* BRIEF
The exercise calls for a faithful copy of all the data.

* COLLECTED DATA
== Segment start ==

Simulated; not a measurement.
{"formula": "NaFe(PO4)F", "space_group": "C2/c", "property": "refractive index and optical absorption", "method": {"name": "r²SCAN+U by independent particles, moved to HSE06's gap, without excitons, local fields, phonons or spin–orbit coupling", "program": "dft", "known_error": "We have no test on magnets, and in our tests on 54 other crystals with direct gaps over 1.2 eV, it missed the refractive index measured below the gap by 3% on average."}, "notes": ["In a magnet one shift for all transitions is crude, and those within an ion's own shell, which colour many such crystals, are missing.", "The onsets share the error of HSE06's gap. In our tests on 44 magnetic insulators of 3d metals, HSE06 missed the measured gap, mostly an edge of absorption, by 0.7 eV on average, and was usually too wide.", "The remaining notes are on the crystal's structure and ground state.", "In our tests on oxides, the gap in r²SCAN with a U missed measured ones by 0.5 eV on average, and was about as often too wide as too narrow.", "r²SCAN+U can choose the wrong magnetic order, or give one to a crystal that really has none."], "structure": {"cell": {"a": 6.557, "b": 8.467, "c": 7.251, "beta": 115.64}, "sites": [["Na", "4e", 0, 0.3376, 0.25], ["Fe", "4a", 0, 0, 0], ["P", "4e", 0, 0.6843, 0.25], ["O", "8f", 0.1027, 0.212, 0.6358], ["O", "8f", 0.1823, 0.4258, 0.903], ["F", "4e", 0, 0.0824, 0.25]], "relaxed_in": "r²SCAN+U (U = 2.5 eV on Fe)", "starting_structure": "a calculated one from the Open Quantum Materials Database"}, "values": {"refractive_index_at_long_wavelengths": 1.73, "electronic_permittivity": 2.99, "refractive_index_at_589_nm": 1.78, "refractive_index_at_589_nm_by_polarisation": {"at 8° from c": 1.7, "along b": 1.8, "nearly perpendicular to the bc plane": 1.82}, "birefringence_at_long_wavelengths": 0.086, "birefringence_at_589_nm": 0.114, "abbe_number": 21, "onset_of_direct_absorption_at_1_per_μm_eV": 3.8, "onset_above_band_gap_eV": 0.13, "onset_of_direct_absorption_at_10_per_μm_eV": 4.04, "direct_absorption_at_589_nm_per_μm": 0, "efficiency_of_an_ideal_solar_cell_0.5_μm_thick_by_direct_absorption_percent": 0.3}, "ground_state": {"method": "r²SCAN+U", "program": "dft", "energy_above_hull_meV_per_atom": 0, "magnetic_order": "antiferromagnetic"}, "notes_on_the_results": {"notes": ["Every transition is moved up by 1.13 eV, which makes the least direct gap 3.67 eV, as in HSE06. That is also its band gap.", "The transition across r²SCAN+U's least direct gap is forbidden or nearly so: its Kane energy 2|p|²/m is under 0.01 eV. No transition at that point up to 3.0 eV higher has a mean Kane energy of 1 eV.", "Some polarisation reaches 1 per μm at 3.77 eV, and at 3.92 eV all of them do, a spread of 0.15 eV. The first polarisation lies at 6° from a and the last at 6° from c, 76° apart.", "Up to 11 eV, the mean ε₂, smoothed by 0.1 eV, has peaks of 2.5 at 4.4 eV, 2.5 at 5.6 eV, 1.4 at 6.6 eV and 1.7 at 10.0 eV."]}, "run_times": {"this_property": ["HSE06 single point with band energies (32 atoms, 24 k-points, bands at 5 k-points, spin-polarised): 66 s on 16 vCPUs (Intel Xeon).", "r²SCAN+U single point with independent-particle optics (32 atoms, 120 k-points, 60-point k-mesh for the optics, 226 bands, k·p interpolation between the k-points, spin-polarised): 2.3 min on 16 vCPUs (Intel Xeon).", "r²SCAN+U single point with independent-particle optics (32 atoms, 120 k-points, 1 k-point for the optics, 67 empty bands, spin-polarised): 76 s on 16 vCPUs (Intel Xeon).", "Together these used 75 vCPU-minutes."]}}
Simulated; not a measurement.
{"formula": "Ni9AlB8", "space_group": "Cmcm", "property": "surface energy and work function", "of": {"face": "(1 1 1)", "terminations": ["Ni, with B at 0.31 Å beneath it as cut", "B, with 3 B at 0.15 Å beneath it as cut"]}, "method": {"name": "r²SCAN on a slab", "program": "dft", "known_error": "In our r²SCAN tests, work functions were 0.2 eV too low on average and up to 0.7 (37 faces of 16 crystals), and five elements' mean surface energies within 21% of measurement; compounds' are untested."}, "notes": ["The slab has no spin, so any moment that Ni would take up at the face is left out.", "The surface stress is rough: in our test on one face of a metal, it went from 0.8 to 1.9 N/m with the mesh and the thickness.", "The slab's two sides differ, so its energy and stress are their means, and any pair of numbers is in the order of the terminations.", "The slab is bare and stoichiometric. A learned potential (PET-OMat) chose its cut and starting positions, from which r²SCAN relaxed it, with its middle held. A reconstruction may have been missed, and no other thickness was tried."], "values": {"mean_surface_energy_J_per_m2": 2.22, "work_function_eV": [5.05, 5.27], "mean_tensile_surface_stress_averaged_over_directions_N_per_m": 4.5, "outer_atoms_move_out_from_slab_middle_A": [{"Ni": -0.18}, {"B": -0.15}]}, "structure": {"cell": {"a": 7.082, "b": 8.021, "c": 10.686}, "sites": [["Ni", "4a", 0, 0, 0], ["Ni", "8f", 0, 0.2902, 0.0802], ["Ni", "8g", 0.2222, 0.8284, 0.25], ["Ni", "16h", 0.1916, 0.4302, 0.6148], ["Al", "4c", 0, 0.0887, 0.25], ["B", "4c", 0, 0.4309, 0.25], ["B", "4c", 0, 0.647, 0.25], ["B", "8f", 0, 0.2192, 0.6199], ["B", "16h", 0.2123, 0.1701, 0.5514]], "relaxed_in": "r²SCAN", "starting_structure": "a calculated one from the Materials Project", "slab": {"atoms": 108, "thickness_A": 14.3, "surface_cell": {"a": 5.35, "b": 11.95, "gamma": 86.8}}}, "ground_state": {"method": "r²SCAN", "program": "dft", "energy_above_hull_meV_per_atom": 21, "magnetic_order": "none"}, "notes_on_the_results": {"notes": ["The cut breaks 39.2 Ni–B (2.08 to 2.27 Å), 20.4 Ni–Ni (2.48 to 2.73 Å), 9.4 B–B (1.72 to 1.77 Å) and 7.8 Ni–Al (2.61 to 2.76 Å) bonds per nm², besides 3.1 Al–B (2.83 Å) contacts, for the two new faces together.", "Another cut of this face gives 2.25 J/m², as the mean of its two sides."]}, "run_times": {"this_property": ["The learned potential PET-OMat, first guess at the structure, which DFT may not use (36 atoms): 8 s on 4 vCPUs (Intel Xeon).", "The learned potential PET-OMat, screening and relaxations of candidate slabs, 5 runs: from 73 s (at most 112 atoms, 1 face) to 3.5 min (at most 112 atoms, 7 faces) on 16 vCPUs (AMD EPYC), summing to 11 min.", "r²SCAN relaxation in a fixed cell, 5 runs (cell with vacuum): from 67 s (36 atoms, 49 k-points, 6 steps) to 12 min (108 atoms, 28 k-points, 7 steps) on 16 vCPUs (Intel Xeon), summing to 26 min.", "r²SCAN single point, 9 runs: from 77 s (36 atoms, 847 k-points) to 12 min (108 atoms, 55 k-points, cell with vacuum) on 16 vCPUs (Intel Xeon), summing to 41 min.", "Together these used 21 vCPU-hours.", "These runs were for 5 cuts of its faces together."]}}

== Segment end ==

* YOUR SOLUTION
Simulated; not a measurement.
{"formula": "NaFe(PO4)F", "space_group": "C2/c", "property": "refractive index and optical absorption", "method": {"name": "r²SCAN+U by independent particles, moved to HSE06's gap, without excitons, local fields, phonons or spin–orbit coupling", "program": "dft", "known_error": "We have no test on magnets, and in our tests on 54 other crystals with direct gaps over 1.2 eV, it missed the refractive index measured below the gap by 3% on average."}, "notes": ["In a magnet one shift for all transitions is crude, and those within an ion's own shell, which colour many such crystals, are missing.", "The onsets share the error of HSE06's gap. In our tests on 44 magnetic insulators of 3d metals, HSE06 missed the measured gap, mostly an edge of absorption, by 0.7 eV on average, and was usually too wide.", "The remaining notes are on the crystal's structure and ground state.", "In our tests on oxides, the gap in r²SCAN with a U missed measured ones by 0.5 eV on average, and was about as often too wide as too narrow.", "r²SCAN+U can choose the wrong magnetic order, or give one to a crystal that really has none."], "structure": {"cell": {"a": 6.557, "b": 8.467, "c": 7.251, "beta": 115.64}, "sites": [["Na", "4e", 0, 0.3376, 0.25], ["Fe", "4a", 0, 0, 0], ["P", "4e", 0, 0.6843, 0.25], ["O", "8f", 0.1027, 0.212, 0.6358], ["O", "8f", 0.1823, 0.4258, 0.903], ["F", "4e", 0, 0.0824, 0.25]], "relaxed_in": "r²SCAN+U (U = 2.5 eV on Fe)", "starting_structure": "a calculated one from the Open Quantum Materials Database"}, "values": {"refractive_index_at_long_wavelengths": 1.73, "electronic_permittivity": 2.99, "refractive_index_at_589_nm": 1.78, "refractive_index_at_589_nm_by_polarisation": {"at 8° from c": 1.7, "along b": 1.8, "nearly perpendicular to the bc plane": 1.82}, "birefringence_at_long_wavelengths": 0.086, "birefringence_at_589_nm": 0.114, "abbe_number": 21, "onset_of_direct_absorption_at_1_per_μm_eV": 3.8, "onset_above_band_gap_eV": 0.13, "onset_of_direct_absorption_at_10_per_μm_eV": 4.04, "direct_absorption_at_589_nm_per_μm": 0, "efficiency_of_an_ideal_solar_cell_0.5_μm_thick_by_direct_absorption_percent": 0.3}, "ground_state": {"method": "r²SCAN+U", "program": "dft", "energy_above_hull_meV_per_atom": 0, "magnetic_order": "antiferromagnetic"}, "notes_on_the_results": {"notes": ["Every transition is moved up by 1.13 eV, which makes the least direct gap 3.67 eV, as in HSE06. That is also its band gap.", "The transition across r²SCAN+U's least direct gap is forbidden or nearly so: its Kane energy 2|p|²/m is under 0.01 eV. No transition at that point up to 3.0 eV higher has a mean Kane energy of 1 eV.", "Some polarisation reaches 1 per μm at 3.77 eV, and at 3.92 eV all of them do, a spread of 0.15 eV. The first polarisation lies at 6° from a and the last at 6° from c, 76° apart.", "Up to 11 eV, the mean ε₂, smoothed by 0.1 eV, has peaks of 2.5 at 4.4 eV, 2.5 at 5.6 eV, 1.4 at 6.6 eV and 1.7 at 10.0 eV."]}, "run_times": {"this_property": ["HSE06 single point with band energies (32 atoms, 24 k-points, bands at 5 k-points, spin-polarised): 66 s on 16 vCPUs (Intel Xeon).", "r²SCAN+U single point with independent-particle optics (32 atoms, 120 k-points, 60-point k-mesh for the optics, 226 bands, k·p interpolation between the k-points, spin-polarised): 2.3 min on 16 vCPUs (Intel Xeon).", "r²SCAN+U single point with independent-particle optics (32 atoms, 120 k-points, 1 k-point for the optics, 67 empty bands, spin-polarised): 76 s on 16 vCPUs (Intel Xeon).", "Together these used 75 vCPU-minutes."]}}
Simulated; not a measurement.
{"formula": "Ni9AlB8", "space_group": "Cmcm", "property": "surface energy and work function", "of": {"face": "(1 1 1)", "terminations": ["Ni, with B at 0.31 Å beneath it as cut", "B, with 3 B at 0.15 Å beneath it as cut"]}, "method": {"name": "r²SCAN on a slab", "program": "dft", "known_error": "In our r²SCAN tests, work functions were 0.2 eV too low on average and up to 0.7 (37 faces of 16 crystals), and five elements' mean surface energies within 21% of measurement; compounds' are untested."}, "notes": ["The slab has no spin, so any moment that Ni would take up at the face is left out.", "The surface stress is rough: in our test on one face of a metal, it went from 0.8 to 1.9 N/m with the mesh and the thickness.", "The slab's two sides differ, so its energy and stress are their means, and any pair of numbers is in the order of the terminations.", "The slab is bare and stoichiometric. A learned potential (PET-OMat) chose its cut and starting positions, from which r²SCAN relaxed it, with its middle held. A reconstruction may have been missed, and no other thickness was tried."], "values": {"mean_surface_energy_J_per_m2": 2.22, "work_function_eV": [5.05, 5.27], "mean_tensile_surface_stress_averaged_over_directions_N_per_m": 4.5, "outer_atoms_move_out_from_slab_middle_A": [{"Ni": -0.18}, {"B": -0.15}]}, "structure": {"cell": {"a": 7.082, "b": 8.021, "c": 10.686}, "sites": [["Ni", "4a", 0, 0, 0], ["Ni", "8f", 0, 0.2902, 0.0802], ["Ni", "8g", 0.2222, 0.8284, 0.25], ["Ni", "16h", 0.1916, 0.4302, 0.6148], ["Al", "4c", 0, 0.0887, 0.25], ["B", "4c", 0, 0.4309, 0.25], ["B", "4c", 0, 0.647, 0.25], ["B", "8f", 0, 0.2192, 0.6199], ["B", "16h", 0.2123, 0.1701, 0.5514]], "relaxed_in": "r²SCAN", "starting_structure": "a calculated one from the Materials Project", "slab": {"atoms": 108, "thickness_A": 14.3, "surface_cell": {"a": 5.35, "b": 11.95, "gamma": 86.8}}}, "ground_state": {"method": "r²SCAN", "program": "dft", "energy_above_hull_meV_per_atom": 21, "magnetic_order": "none"}, "notes_on_the_results": {"notes": ["The cut breaks 39.2 Ni–B (2.08 to 2.27 Å), 20.4 Ni–Ni (2.48 to 2.73 Å), 9.4 B–B (1.72 to 1.77 Å) and 7.8 Ni–Al (2.61 to 2.76 Å) bonds per nm², besides 3.1 Al–B (2.83 Å) contacts, for the two new faces together.", "Another cut of this face gives 2.25 J/m², as the mean of its two sides."]}, "run_times": {"this_property": ["The learned potential PET-OMat, first guess at the structure, which DFT may not use (36 atoms): 8 s on 4 vCPUs (Intel Xeon).", "The learned potential PET-OMat, screening and relaxations of candidate slabs, 5 runs: from 73 s (at most 112 atoms, 1 face) to 3.5 min (at most 112 atoms, 7 faces) on 16 vCPUs (AMD EPYC), summing to 11 min.", "r²SCAN relaxation in a fixed cell, 5 runs (cell with vacuum): from 67 s (36 atoms, 49 k-points, 6 steps) to 12 min (108 atoms, 28 k-points, 7 steps) on 16 vCPUs (Intel Xeon), summing to 26 min.", "r²SCAN single point, 9 runs: from 77 s (36 atoms, 847 k-points) to 12 min (108 atoms, 55 k-points, cell with vacuum) on 16 vCPUs (Intel Xeon), summing to 41 min.", "Together these used 21 vCPU-hours.", "These runs were for 5 cuts of its faces together."]}}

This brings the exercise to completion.